Text block →
┌──
Long arm of the law nabs Bush


U.S. Supreme Court

Post-9/11 America suffered a near-breakdown of the democratic checks and balances on the executive branch of government by the legislature, independent law enforcement agencies, the courts, the media and public opinion. All became blindly patriotic.

It's only now - after the Iraq fiasco and the growing crisis of confidence at home - that they are reasserting their role, in varying degrees.

The American public is going through a major political rethink, thanks to a long list of honourable dissidents, from Howard Dean, Ted Kennedy and Al Gore to Michael Moore, whose Fahrenheit 9/11 is breaking attendance records, leaving audiences either dazed into silence as credits roll or moved to sustained applause.

But no institution has intervened with as much force and legal authority as the U.S. Supreme Court in stating that the Bush administration cannot continue to operate above the law.

The magnitude of what the judges have just done comes into focus when you consider that they are the same people who made George W. Bush president after the Florida recount; that their philosophical bent has been conservative; and that, historically, the court has been deferential to presidents in times of war, as in 1944 when approving Franklin D. Roosevelt's shameful detention of Japanese Americans.

The court did not just reject the Bush administration's idea of holding terrorism suspects indefinitely without recourse to the courts or lawyers. The judges demolished its entire rationale.

Just as there have been several scandalous facets to the invasion and occupation of Iraq, there are several aspects to the administration's suspension of the rule of law. The court was hearing only the cases of the following:

  • Two American citizens jailed as "enemy combatants" (and hence denied due process); 

  • Sixteen non-citizens held, along with about 600 others, at the American naval base at Guantanamo Bay, and designated as "unlawful combatants (and hence not eligible for the Geneva Convention protections due enemy soldiers).

The administration has been disingenuous in its arguments.

Cumulatively, the court's message was loud and clear: Bush's endless war on terrorism is not a licence to hold Americans or even foreigners without recourse to the courts.

Take Jose Padilla, the Chicagoan "dirty bomber." He has been held, without charge, in a naval brig for two years, accused of being an Al Qaeda operative out to explode a radioactive device. 

The government urged dismissal of his case because, get this, his lawyer had filed a petition against the wrong defendant, Defence Secretary Donald Rumsfeld, rather than the naval commander under whom he is being held.
└──
Exercise prompt → Going by the Supreme Court article above, how long has Jose Padilla been held in a naval brig without charge?

Data listing →
┌──
[PBEsol] Ba2Mg4GaSn3 (space group P-4m2, No. 115): density of states within about 0.4 eV of the Fermi level = 0.359 states/eV per atom
[PBEsol] Ti3MoC4 (010) (space group C2/m, No. 12), film thickness 4.6 Å: work function = 4.10 eV
[HSE06] W3MoS2Te6 (space group Pmm2), neutral W vacancy (site 3 of 3), 24-atom cell: computed gap between filled and empty levels = 0.000 eV
[BEEF-vdW] LaMn7O12 (space group Im-3), neutral Mn vacancy (4-fold site), 40-atom cell, from the pure elements (remark: doubtful: it includes the strain energy of another functional's geometry): formation energy = 2.73 eV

compound & space group & system & measured & theory & remark & result \\
\hline
Ba1 Ge2 Ir2 La1 & P4mm & - & - & DFT (PBEsol) & - & wavenumber of the lowest-lying optical phonon at the Brillouin zone centre (negative if imaginary) 87.96 cm⁻¹; ρ_ph(300 K) in the ab plane 68.77 μΩ-cm; e-ph resistivity at 300 K (I ∥ c) 63.45 μΩ-cm; λ_e-ph 0.304; electron mean free path at 300 K 5.649 nm \\
N1 S1 Sb1 & P21/c & - & - & optB88-vdW & - & V/N 30 Å^3/atom \\
Ir1 Ni4 & I4/m & - & - & N12 & - & net magnetic moment μ 0.2 μB per atom \\
C4 Hf1 V3 & Pm-3m & - & - & DFT (PBEsol) & without LO-TO splitting & highest phonon wavenumber at q = 0 (without LO–TO splitting) 808 cm⁻¹ \\
ordered Cd0.2Zn0.8S & R3m & - & - & PET-OMat-S (machine-learned potential) & - & wavenumber of the lowest-lying optical phonon at the Brillouin zone centre (negative if imaginary) 40.19 cm⁻¹ \\
Ba1 N1 Ni2 Si2 & I4/mmm & - & - & r2SCAN+rVV10 & - & V/N 15 Å^3/atom \\
Cd1 Ge1 Se2 & P4/mmm & - & - & RPA@r2SCAN & - & heat of formation -0.4 eV/atom \\
ScNaS2 & R-3m & - & - & DFT (PBEsol) & - & wavenumber of the lowest-lying optical phonon at the Brillouin zone centre (negative if imaginary) -95.89 cm⁻¹ \\
In2AlP2As & P3m1 & -3% biaxial strain in the (0001) plane & - & DFT (PBEsol) & - & wavenumber of the lowest-lying optical phonon at the Brillouin zone centre (negative if imaginary) 45.89 cm⁻¹; mean phonon thermal conductivity κ_ph at a temperature of 300 K 27.32 W/m-K; phonon thermal conductivity κ_ph in the plane normal to c at 300 K 28.73 W/m-K; c-axis component of the lattice thermal conductivity tensor at 300 K 24.51 W/m-K; lattice thermal conductivity (κ_xx + κ_yy + κ_zz)/3 at 300 K with one isotope per element 27.39 W/m-K \\
orthorhombic PbF2 & - & - & PbF2 (cubic, Fm-3m): band gap 5.0 eV & HSE06 hybrid DFT & - & theoretical smallest direct gap 5.833 eV \\
Mg2 Sc1 Sn1 & P4/mmm & -1.2% equibiaxial strain in (001) & - & r2SCAN meta-GGA & - & lattice strain Δd/d_0 of the (001) planes 0.610 % \\
moganite (SiO2) & C2/c & +1% biaxial strain in the (010) plane & unstrained SiO2 (amorphous, fused quartz): static permittivity 3.78 (at 1 kHz) & r2SCAN+D3(BJ)-ATM & - & static dielectric constant ε_0 4 \\
gamma-InSe & - & - & smallest direct gap 1.35 eV (rhombohedral) & HSE06+D3(BJ) & - & theoretical smallest direct gap 1.151 eV \\
B1 Cu2 In1 Se2 Te2 & P1 & - & - & DFT (PBEsol) & - & wavenumber of the lowest-lying optical phonon at the Brillouin zone centre (negative if imaginary) 54.46 cm⁻¹ \\
Cl1 I1 Mg1 O2 Pb1 Sr1 & Cm & using the SrPbCdO2ICl cell parameters & - & MACE-MPA-0 (machine-learned potential) & - & wavenumber of the lowest-lying optical phonon at the Brillouin zone centre (negative if imaginary) 35.34 cm⁻¹ \\
Br5 Cd1 Cl1 Rb1 Y1 & P1 & - & - & LAK & doubtful: it includes the strain energy of another functional's geometry & heat of formation -2.0 eV/atom \\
└──
Reply to the exercise → Two years.